Selected extract:
All I am saying is that white supremacy is accepted, albeit grudgingly, even by nonwhite people. White standards are normally accepted as universal standards even by the nonwhite communities - this is too evident to be dismissed. Nor am I blaming the oppressed, just saying they're too busy trying to fit into a framework set up by the Europeans.
Aspiring Humanist
29th May 2011, 17:45
by ChrisDallasTX May 29, 2011 2:46 AM EDT
No one is more a victim of racism than the white, Christian, man in America. Any other religion, race, parasites, etc get perferred treatment, but we have left out and we are ready to strike back hard at them who took our country away.
I have lost faith in humanity
Jimmie Higgins
5th June 2011, 07:09
I have lost faith in humanity
I know what you mean, but it's not really humanity's fault, it's the result of a conscious and systematic attempt by our rulers to divide people and erase the gains of the post-war era working class - both economic and social gains. Replacing jim-crow with a new way to get the same results (demonetization, obfuscating systemic racism, imprisonment and repression etc).

Required work:
• A. According to the closing paragraph of the forum excerpt, why is the loss of faith described there "not really humanity's fault"? Explain in one or two sentences.
• B. List every date in the forum excerpt together with the time given beside it, in order of appearance.
• C. Using the forum excerpt, give a short answer to each question.
(i) Who set up the framework mentioned in the opening paragraph?
(ii) Which two kinds of gains does the closing paragraph name?
(iii) What does the closing paragraph say is being replaced with "a new way to get the same results"?

Study material:
Task: estimate the DFT (r2SCAN) result for monoclinic AuSbO$_3$ (space group C2/m, monoclinic) (remark: without LO-TO splitting).
Answer: top zone-centre optical mode 702 1/cm

Task: estimate the DFT (r2SCAN) result for rhombohedral BaTiO$_3$ (remark: without LO-TO splitting).
Answer: top zone-centre optical mode 541 1/cm
As measured, BaTiO3 (R3m) has a highest zone-centre phonon of 522 cm⁻¹ (single crystal, Raman scattering).

Q: What does DFT (r2SCAN) give for tetragonal Be$_2$SnGeAs$_4$ (space group I$\bar{4}$, tetragonal) (remark: without LO-TO splitting)?
A: The top zone-centre optical mode is 540 1/cm.

Q: What does DFT (r2SCAN) give for tetragonal GaMoSbO$_6$ (space group P4$_2$nm, tetragonal) (remark: without LO-TO splitting)?
A: The top zone-centre optical mode is 757 1/cm.

Q: What does DFT (r2SCAN) give for weberite-type Sm$_3$TaO$_7$ (space group C222$_1$, orthorhombic) (remark: without LO-TO splitting)?
A: The top zone-centre optical mode is 861 1/cm.

Task: estimate the r²SCAN+rVV10 result for triclinic Na$_2$Mg(SO$_3$)$_2$·2H$_2$O (space group P$\bar{1}$, triclinic) (remark: without LO-TO splitting).
Answer: top zone-centre optical mode 3296 1/cm

Q: What does DFT (r2SCAN) give for tetragonal Y$_2$CoIn$_8$ (space group P4/mmm, tetragonal) (remark: without LO-TO splitting)?
A: The top zone-centre optical mode is 194 1/cm.

Q: What does DFT (r2SCAN) give for MgAl3SiO6(BO3) (space group Pnma) (remark: without LO-TO splitting)?
A: The top zone-centre optical mode is 1469 1/cm.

Computed values

At the DFT-PBEsol level, NbW2Mo4 (C2/m) (+0.8% [001] uniaxial strain) shows a density of states within about 0.2 eV of the Fermi level of 0.493 states/eV per atom and a uniaxial stress, positive in tension of 2.364 GPa. At the DFT (LDA) level, Mg2HfBiO6 (R3) (+2.4% biaxial strain in the (0001) plane, other dimensions held) shows a density of states within about 0.2 eV of the Fermi level of 0.478 states/eV per atom. According to DFT-r2SCAN, SrCu2GeSb2 (P-3m1) ((0001) in-plane biaxial strain of -2%) has a density of states within about 0.2 eV of the Fermi level of 0.100 states/eV per atom, an energy relative to the unstrained cell of 5.667 meV/atom and a mean in-plane stress, positive in tension of -1.855 GPa. At the GAM level, a sheet of Nb2S3Te shows a density of states within about 0.2 eV of the Fermi level of 0.783 states/eV per atom. At the DFT-PBEsol level, Lu3Ru2Al (P4/mmm) ((001) in-plane biaxial strain of -3.6%, no out-of-plane cell relaxation) shows a density of states within about 0.2 eV of the Fermi level of 0.509 states/eV per atom, an energy relative to the unstrained cell of 46.33 meV/atom and a mean in-plane stress, positive in tension of -11.25 GPa. At the revTPSS level, Mg2SnHg2S5 (R3m) (under 12 GPa) shows a density of states within about 0.2 eV of the Fermi level of 0.139 states/eV per atom. According to DFT (LDA), NiAs-type NbS (uniaxial strain ∥ [1-100]: +3%, transverse dimensions constant) has a density of states within about 0.2 eV of the Fermi level of 0.696 states/eV per atom and a mean Fermi velocity of 4.999 10⁵ m/s. According to DFT-r2SCAN, HfTa4CN4 (R3m) has a density of states within about 0.2 eV of the Fermi level of 0.329 states/eV per atom.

Answers to this exercise:
• A. The paragraph puts it down to a conscious and systematic attempt by "our rulers" to divide people and erase the economic and social gains of the post-war era working class.

• B.
- 29th May 2011, 17:45
- May 29, 2011 2:46 AM EDT
- 5th June 2011, 07:09

• C.
(i) The Europeans set it up.
(ii) It names economic and social gains.
(iii) It says that jim-crow is being replaced.